0000000001dad910 <_PyThreadState_GetCurrent>:
 1dad910:       55                      push   %rbp
 1dad911:       48 89 e5                mov    %rsp,%rbp
 1dad914:       48 8d 3d 15 6e 65 00    lea    0x656e15(%rip),%rdi        # 2404730 <_PyRuntime>
 1dad91b:       e8 10 00 00 00          callq  1dad930 <current_fast_get>
 1dad920:       5d                      pop    %rbp
...
...
...
0000000001db7c50 <current_fast_get>:
 1db7c50:       55                      push   %rbp
 1db7c51:       48 89 e5                mov    %rsp,%rbp
 1db7c54:       48 89 7d f8             mov    %rdi,-0x8(%rbp)
 1db7c58:       64 48 8b 04 25 00 00    mov    %fs:0x0,%rax
 1db7c5f:       00 00
 1db7c61:       48 8d 80 f8 ff ff ff    lea    -0x8(%rax),%rax
 1db7c68:       48 8b 00                mov    (%rax),%rax
 1db7c6b:       5d                      pop    %rbp
 1db7c6c:       c3                      retq

Looking at these functions, the offset relative to %fs register which is used to access _PyThreadState_Current variable in userspace can be extracted for later use in the eBPF program.

Reading `*PyThreadState` from TSS

Before CPython 3.12 libpthread thread specific storage was used to store current *PyThreadState.
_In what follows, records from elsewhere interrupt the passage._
Relaxed structures from a DFT study of interstitial Mg in AlSb (F-43m)

They can include metastable forms and reference structures, such as a clean host or a free molecule. Learned potentials proposed many of the starting structures, and made any amorphous part.

A periodic cell (Al27MgSb27), relaxed in HSE06:
55
Lattice="9.2372 0 -9.2372 0 9.2372 -9.2372 9.2372 9.2372 0" pbc="T T T"
Al 9.26 9.25 -18.441
Al 15.437 15.412 -18.438
Sb 10.796 10.8 -16.882
Sb 13.865 13.911 -16.91
Sb 16.977 16.948 -16.883
Al 6.194 9.255 -15.355
Al 9.312 6.219 -15.329
Al 12.305 9.208 -15.303
Al 9.254 12.343 -15.346
Al 12.346 15.425 -15.349
Mg 15.606 12.534 -15.147
Sb 10.795 7.727 -13.755
Sb 7.732 10.793 -13.817
Sb 13.837 10.784 -13.778
Sb 10.813 13.875 -13.82
Sb 13.904 16.953 -13.808
Sb 17.131 14.06 -13.634
Al 12.373 6.198 -12.261
Al 3.115 9.254 -12.286
Al 9.284 9.291 -12.25
Al 15.429 9.259 -12.283
Al 6.204 12.345 -12.295
Al 12.334 12.345 -12.257
Al 9.282 15.414 -12.278
Al 9.319 3.128 -12.235
Al 6.214 6.238 -12.218
Sb 4.668 10.804 -10.753
Sb 16.98 10.816 -10.752
Sb 10.819 4.697 -10.717
Sb 7.781 7.745 -10.726
Sb 13.914 7.73 -10.722
Sb 10.825 10.82 -10.705
Sb 7.736 13.882 -10.746
Sb 13.906 13.883 -10.743
Sb 10.817 16.96 -10.736
Al 6.199 3.102 -9.199
Al 12.316 3.139 -9.235
Al 3.109 6.161 -9.205
Al 9.285 6.21 -9.17
Al 6.23 9.233 -9.213
Al 12.364 9.266 -9.185
Al 9.275 12.351 -9.2
Sb 7.738 4.649 -7.663
Sb 4.645 7.704 -7.657
Sb 7.759 10.799 -7.683
Sb 10.826 7.743 -7.634
Sb 13.898 10.812 -7.647
Sb 10.807 13.888 -7.644
Al 4.767 10.922 -7.513
Al 3.112 3.107 -6.112
Al 6.201 6.174 -6.115
Al 9.263 9.264 -6.118
Sb 4.652 4.653 -4.576
Sb 7.737 7.717 -4.575
Sb 10.803 10.812 -4.569

A periodic cell (Al27MgSb27), relaxed in DD-RSH-CAM:
55
Lattice="9.2372 0 -9.2372 0 9.2372 -9.2372 9.2372 9.2372 0" pbc="T T T"
Al 9.261 9.249 -18.441
Al 15.437 15.412 -18.438
Sb 10.798 10.801 -16.882
Sb 13.866 13.909 -16.909
Sb 16.977 16.948 -16.883
Al 6.194 9.254 -15.355
Al 9.312 6.219 -15.33
Al 12.304 9.207 -15.302
Al 9.254 12.343 -15.346
Al 12.346 15.424 -15.349
Mg 15.603 12.533 -15.148
Sb 10.794 7.727 -13.753
Sb 7.732 10.793 -13.817
Sb 13.837 10.784 -13.78
Sb 10.813 13.875 -13.82
Sb 13.904 16.953 -13.808
Sb 17.13 14.059 -13.636
Al 12.375 6.197 -12.261
Al 3.115 9.254 -12.285
Al 15.43 9.259 -12.284
Al 6.204 12.344 -12.295
Al 12.334 12.345 -12.257
Al 9.283 15.413 -12.279
Al 9.319 3.127 -12.235
Al 6.214 6.238 -12.218
Al 9.284 9.292 -12.25
Sb 16.981 10.816 -10.751
Sb 10.818 4.698 -10.718
Sb 7.782 7.745 -10.727
Sb 13.914 7.731 -10.721
Sb 4.669 10.804 -10.75
Sb 10.825 10.82 -10.705
Sb 7.736 13.882 -10.746
Sb 13.905 13.884 -10.743
Sb 10.817 16.96 -10.736
Al 6.198 3.102 -9.2
Al 12.315 3.141 -9.236
Al 3.109 6.161 -9.205
Al 9.285 6.21 -9.169
Al 6.232 9.233 -9.214
Al 12.364 9.266 -9.185
Al 9.275 12.351 -9.2
Sb 7.738 4.649 -7.663
Sb 4.646 7.707 -7.657
Sb 7.756 10.802 -7.681
Sb 10.827 7.743 -7.633
Sb 13.898 10.812 -7.647
Sb 10.807 13.889 -7.645
Al 4.764 10.92 -7.515
Al 3.111 3.106 -6.112
Al 6.2 6.174 -6.116
Al 9.262 9.264 -6.118
Sb 4.652 4.653 -4.576
Sb 7.737 7.717 -4.575
Sb 10.803 10.812 -4.569

A periodic cell (Al27MgSb27), relaxed in r2SCAN+rVV10:
55
Lattice="9.2372 0 -9.2372 0 9.2372 -9.2372 9.2372 9.2372 0" pbc="T T T"
Al 9.264 9.242 -18.439
Al 15.433 15.416 -18.447
Sb 10.788 10.802 -16.88
Sb 13.873 13.913 -16.906
Sb 16.975 16.941 -16.888
Al 6.196 9.249 -15.356
Al 9.32 6.231 -15.327
Al 12.311 9.213 -15.313
Al 9.249 12.346 -15.349
Al 12.345 15.424 -15.348
Mg 15.602 12.533 -15.144
Sb 7.732 10.793 -13.821
Sb 13.836 10.78 -13.774
Sb 10.813 13.872 -13.821
Sb 13.904 16.947 -13.806
Sb 10.804 7.738 -13.746
Sb 17.135 14.064 -13.636
Al 12.379 6.197 -12.259
Al 3.114 9.253 -12.287
Al 15.434 9.259 -12.282
Al 6.208 12.345 -12.299
Al 12.334 12.347 -12.256
Al 9.278 15.412 -12.286
Al 9.319 3.128 -12.228
Al 6.217 6.241 -12.21
Al 9.277 9.291 -12.247
Sb 4.668 10.809 -10.761
Sb 10.829 4.691 -10.714
Sb 13.91 7.741 -10.724
Sb 7.776 7.751 -10.712
Sb 10.828 10.815 -10.713
Sb 16.983 10.809 -10.744
Sb 7.737 13.88 -10.745
Sb 13.897 13.891 -10.741
Sb 10.815 16.953 -10.742
Al 6.195 3.106 -9.207
Al 12.325 3.13 -9.225
Al 3.102 6.163 -9.2
Al 9.288 6.207 -9.173
Al 6.217 9.248 -9.204
Al 12.361 9.27 -9.182
Al 9.276 12.343 -9.205
Sb 7.736 4.647 -7.67
Sb 4.65 7.698 -7.656
Sb 7.758 10.805 -7.673
Sb 13.906 10.809 -7.652
Sb 10.825 7.742 -7.634
Sb 10.797 13.886 -7.647
Al 4.766 10.924 -7.509
Al 3.111 3.104 -6.123
Al 6.199 6.165 -6.118
Al 9.266 9.267 -6.115
Sb 4.649 4.644 -4.578
Sb 7.732 7.718 -4.582
Sb 10.806 10.818 -4.568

There is a global variable (autoTLSkey or PyRuntime->autoTSSkey) which stores a key to TSS for the value of current thread state. BPF code implements logic of TSS variable lookup similar to libpthread to obtain the data.

The address of TSS key can be retrieved by parsing PyGILState_Ensure function.
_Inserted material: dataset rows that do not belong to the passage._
Relaxed structures: ZrSn2S2Se4

Hydrostatic pressure was applied to ZrSn2S2Se4. The atoms and the lattice relaxed at each pressure.

ZrSn2S2Se4 (Cm), relaxed in rev-vdW-DF2 (VASP):
{"group": "Cm", "cell": {"a": 14.028, "b": 3.773, "c": 8.816, "beta": 103.36}, "sites": [["S", "2a", 0.1433, 0, 0.522], ["S", "2a", 0.4763, 0, 0.1981], ["Se", "2a", 0.0292, 0.5, 0.8086], ["Se", "2a", 0.1923, 0, 0.1241], ["Se", "2a", 0.2955, 0.5, 0.8685], ["Se", "2a", 0.3677, 0.5, 0.4668], ["Sn", "2a", 0.1713, 0.5, 0.3337], ["Sn", "2a", 0.3337, 0, 0.6679], ["Zr", "2a", 0.4907, 0.5, 0.0103]]}

ZrSn2S2Se4 (Cm), relaxed in optPBE-vdW (VASP):
{"group": "Cm", "cell": {"a": 14.409, "b": 3.81, "c": 9.046, "beta": 104.68}, "sites": [["S", "2a", 0.1468, 0, 0.5179], ["S", "2a", 0.4777, 0, 0.1957], ["Se", "2a", 0.0263, 0.5, 0.8145], ["Se", "2a", 0.1886, 0, 0.1262], ["Se", "2a", 0.2972, 0.5, 0.8627], ["Se", "2a", 0.3665, 0.5, 0.4694], ["Sn", "2a", 0.1732, 0.5, 0.3334], ["Sn", "2a", 0.3352, 0, 0.6676], ["Zr", "2a", 0.4885, 0.5, 0.0126]]}

ZrSn2S2Se4 (Cm), at 1 GPa, relaxed in HSE06+D3 (VASP):
{"group": "Cm", "cell": {"a": 13.948, "b": 3.725, "c": 8.789, "beta": 104.35}, "sites": [["S", "2a", 0.1446, 0, 0.5194], ["S", "2a", 0.478, 0, 0.1986], ["Se", "2a", 0.0275, 0.5, 0.808], ["Se", "2a", 0.1932, 0, 0.1299], ["Se", "2a", 0.2967, 0.5, 0.8639], ["Se", "2a", 0.3647, 0.5, 0.4699], ["Sn", "2a", 0.1699, 0.5, 0.3336], ["Sn", "2a", 0.3325, 0, 0.6672], ["Zr", "2a", 0.4928, 0.5, 0.0095]]}

ZrSn2S2Se4 (Cm), at 1 GPa, relaxed in rev-vdW-DF2 (VASP):
{"group": "Cm", "cell": {"a": 13.755, "b": 3.758, "c": 8.682, "beta": 102.26}, "sites": [["S", "2a", 0.14, 0, 0.5253], ["S", "2a", 0.4742, 0, 0.1987], ["Se", "2a", 0.0319, 0.5, 0.804], ["Se", "2a", 0.1955, 0, 0.1236], ["Se", "2a", 0.2945, 0.5, 0.8727], ["Se", "2a", 0.3687, 0.5, 0.4647], ["Sn", "2a", 0.1696, 0.5, 0.3346], ["Sn", "2a", 0.3329, 0, 0.6681], ["Zr", "2a", 0.4928, 0.5, 0.0085]]}

ZrSn2S2Se4 (Cm), at 1 GPa, relaxed in r2SCAN+D3(BJ) (VASP):
{"group": "Cm", "cell": {"a": 13.815, "b": 3.741, "c": 8.749, "beta": 103.5}, "sites": [["S", "2a", 0.1422, 0, 0.5223], ["S", "2a", 0.4768, 0, 0.1987], ["Se", "2a", 0.0291, 0.5, 0.8055], ["Se", "2a", 0.1952, 0, 0.1297], ["Se", "2a", 0.2961, 0.5, 0.8663], ["Se", "2a", 0.3658, 0.5, 0.4677], ["Sn", "2a", 0.1687, 0.5, 0.3344], ["Sn", "2a", 0.3323, 0, 0.6669], ["Zr", "2a", 0.4938, 0.5, 0.0085]]}

ZrSn2S2Se4 (Cm), at 1 GPa, relaxed in optPBE-vdW (VASP):
{"group": "Cm", "cell": {"a": 14.063, "b": 3.794, "c": 8.867, "beta": 103.22}, "sites": [["S", "2a", 0.1429, 0, 0.5221], ["S", "2a", 0.4758, 0, 0.197], ["Se", "2a", 0.0294, 0.5, 0.8087], ["Se", "2a", 0.1926, 0, 0.1253], ["Se", "2a", 0.2959, 0.5, 0.868], ["Se", "2a", 0.3676, 0.5, 0.4666], ["Sn", "2a", 0.1709, 0.5, 0.3342], ["Sn", "2a", 0.3339, 0, 0.6677], ["Zr", "2a", 0.4911, 0.5, 0.0104]]}

ZrSn2S2Se4 (Cm), at 2 GPa, relaxed in HSE06+D3 (VASP):
{"group": "Cm", "cell": {"a": 13.702, "b": 3.711, "c": 8.666, "beta": 103.39}, "sites": [["S", "2a", 0.1421, 0, 0.5221], ["S", "2a", 0.476, 0, 0.1997], ["Se", "2a", 0.0298, 0.5, 0.8046], ["Se", "2a", 0.1956, 0, 0.1289], ["Se", "2a", 0.2953, 0.5, 0.8669], ["Se", "2a", 0.366, 0.5, 0.4678], ["Sn", "2a", 0.1689, 0.5, 0.3342], ["Sn", "2a", 0.3322, 0, 0.6673], ["Zr", "2a", 0.4939, 0.5, 0.0085]]}

ZrSn2S2Se4 (Cm), at 2 GPa, relaxed in rev-vdW-DF2 (VASP):
{"group": "Cm", "cell": {"a": 13.562, "b": 3.745, "c": 8.59, "beta": 101.57}, "sites": [["S", "2a", 0.1377, 0, 0.5274], ["S", "2a", 0.4726, 0, 0.1992], ["Se", "2a", 0.0338, 0.5, 0.8011], ["Se", "2a", 0.1976, 0, 0.1232], ["Se", "2a", 0.2937, 0.5, 0.8753], ["Se", "2a", 0.3696, 0.5, 0.4632], ["Sn", "2a", 0.1684, 0.5, 0.3352], ["Sn", "2a", 0.3324, 0, 0.6681], ["Zr", "2a", 0.4941, 0.5, 0.0074]]}

ZrSn2S2Se4 (Cm), at 2 GPa, relaxed in r2SCAN+D3(BJ) (VASP):
{"group": "Cm", "cell": {"a": 13.624, "b": 3.727, "c": 8.652, "beta": 102.79}, "sites": [["S", "2a", 0.1403, 0, 0.5244], ["S", "2a", 0.4752, 0, 0.1996], ["Se", "2a", 0.0309, 0.5, 0.8028], ["Se", "2a", 0.197, 0, 0.129], ["Se", "2a", 0.2952, 0.5, 0.8686], ["Se", "2a", 0.3668, 0.5, 0.4661], ["Sn", "2a", 0.1679, 0.5, 0.3349], ["Sn", "2a", 0.3321, 0, 0.667], ["Zr", "2a", 0.4947, 0.5, 0.0077]]}

ZrSn2S2Se4 (Cm), at 2 GPa, relaxed in optPBE-vdW (VASP):
{"group": "Cm", "cell": {"a": 13.832, "b": 3.779, "c": 8.749, "beta": 102.33}, "sites": [["S", "2a", 0.1402, 0, 0.5249], ["S", "2a", 0.4742, 0, 0.1979], ["Se", "2a", 0.0315, 0.5, 0.8049], ["Se", "2a", 0.1951, 0, 0.1247], ["Se", "2a", 0.295, 0.5, 0.8713], ["Se", "2a", 0.3685, 0.5, 0.4647], ["Sn", "2a", 0.1695, 0.5, 0.3349], ["Sn", "2a", 0.3333, 0, 0.6678], ["Zr", "2a", 0.4927, 0.5, 0.009]]}

ZrSn2S2Se4 (Cm), at 4 GPa, relaxed in HSE06+D3 (VASP):
{"group": "Cm", "cell": {"a": 13.375, "b": 3.686, "c": 8.509, "beta": 102.28}, "sites": [["S", "2a", 0.1388, 0, 0.5256], ["S", "2a", 0.4731, 0, 0.2011], ["Se", "2a", 0.033, 0.5, 0.8004], ["Se", "2a", 0.1988, 0, 0.1276], ["Se", "2a", 0.2936, 0.5, 0.8707], ["Se", "2a", 0.3679, 0.5, 0.465], ["Sn", "2a", 0.1676, 0.5, 0.3349], ["Sn", "2a", 0.332, 0, 0.6674], ["Zr", "2a", 0.4952, 0.5, 0.0072]]}

ZrSn2S2Se4 (Cm), at 4 GPa, relaxed in rev-vdW-DF2 (VASP):
{"group": "Cm", "cell": {"a": 13.285, "b": 3.719, "c": 8.459, "beta": 100.72}, "sites": [["S", "2a", 0.1345, 0, 0.5304], ["S", "2a", 0.4701, 0, 0.2002], ["Se", "2a", 0.0366, 0.5, 0.7975], ["Se", "2a", 0.2005, 0, 0.1225], ["Se", "2a", 0.2925, 0.5, 0.8785], ["Se", "2a", 0.3711, 0.5, 0.4607], ["Sn", "2a", 0.1668, 0.5, 0.3361], ["Sn", "2a", 0.332, 0, 0.6679], ["Zr", "2a", 0.4958, 0.5, 0.0062]]}

ZrSn2S2Se4 (Cm), at 4 GPa, relaxed in r2SCAN+D3(BJ) (VASP):
{"group": "Cm", "cell": {"a": 13.349, "b": 3.703, "c": 8.511, "beta": 101.89}, "sites": [["S", "2a", 0.1375, 0, 0.5274], ["S", "2a", 0.4727, 0, 0.2009], ["Se", "2a", 0.0335, 0.5, 0.7992], ["Se", "2a", 0.1996, 0, 0.1278], ["Se", "2a", 0.2938, 0.5, 0.8718], ["Se", "2a", 0.3684, 0.5, 0.4636], ["Sn", "2a", 0.1667, 0.5, 0.3355], ["Sn", "2a", 0.3319, 0, 0.667], ["Zr", "2a", 0.4958, 0.5, 0.0067]]}

ZrSn2S2Se4 (Cm), at 4 GPa, relaxed in optPBE-vdW (VASP):
{"group": "Cm", "cell": {"a": 13.509, "b": 3.753, "c": 8.588, "beta": 101.29}, "sites": [["S", "2a", 0.1366, 0, 0.5282], ["S", "2a", 0.4717, 0, 0.1991], ["Se", "2a", 0.0346, 0.5, 0.8003], ["Se", "2a", 0.1986, 0, 0.1239], ["Se", "2a", 0.2935, 0.5, 0.8755], ["Se", "2a", 0.37, 0.5, 0.4623], ["Sn", "2a", 0.1677, 0.5, 0.3357], ["Sn", "2a", 0.3324, 0, 0.6678], ["Zr", "2a", 0.4948, 0.5, 0.0073]]}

Dissassembling pthread_getspecific allows to retrieve the following data from the libpthread binary:

struct TPthreadKeyDataInfo {
    ui64 Size = 0;
    ui64 ValueOffset = 0;
    ui64 SeqOffset = 0;
};

struct TAccessTSSInfo {
    TPthreadKeyDataInfo PthreadKeyData;
    ui64 FirstSpecificBlockOffset = 0;
    ui64 SpecificArrayOffset = 0;
    ui64 StructPthreadPointerOffset = 0;
    ui64 KeySecondLevelSize = 0;  // PTHREAD_KEY_2NDLEVEL_SIZE
    ui64 KeyFirstLevelSize = 0;   // PTHREAD_KEY_1STLEVEL_SIZE
    ui64 KeysMax = 0;             // PTHREAD_KEYS_MAX
};

The pthread TSS is organized as a 2-level array of struct pthread_key_data. First array of PTHREAD_KEY_1STLEVEL_SIZE size contains pointers to the chunks of struct pthread_key_data of PTHREAD_KEY_2NDLEVEL_SIZE size. First chunk of 2nd level is preallocated in struct pthread. The maximum total number of thread key-value pairs PTHREAD_KEYS_MAX.

The key is an index in 2-level array. i / PTHREAD_KEY_2NDLEVEL_SIZE is index for top-level array, i % PTHREAD_KEY_2NDLEVEL_SIZE is index for the bottom-level array.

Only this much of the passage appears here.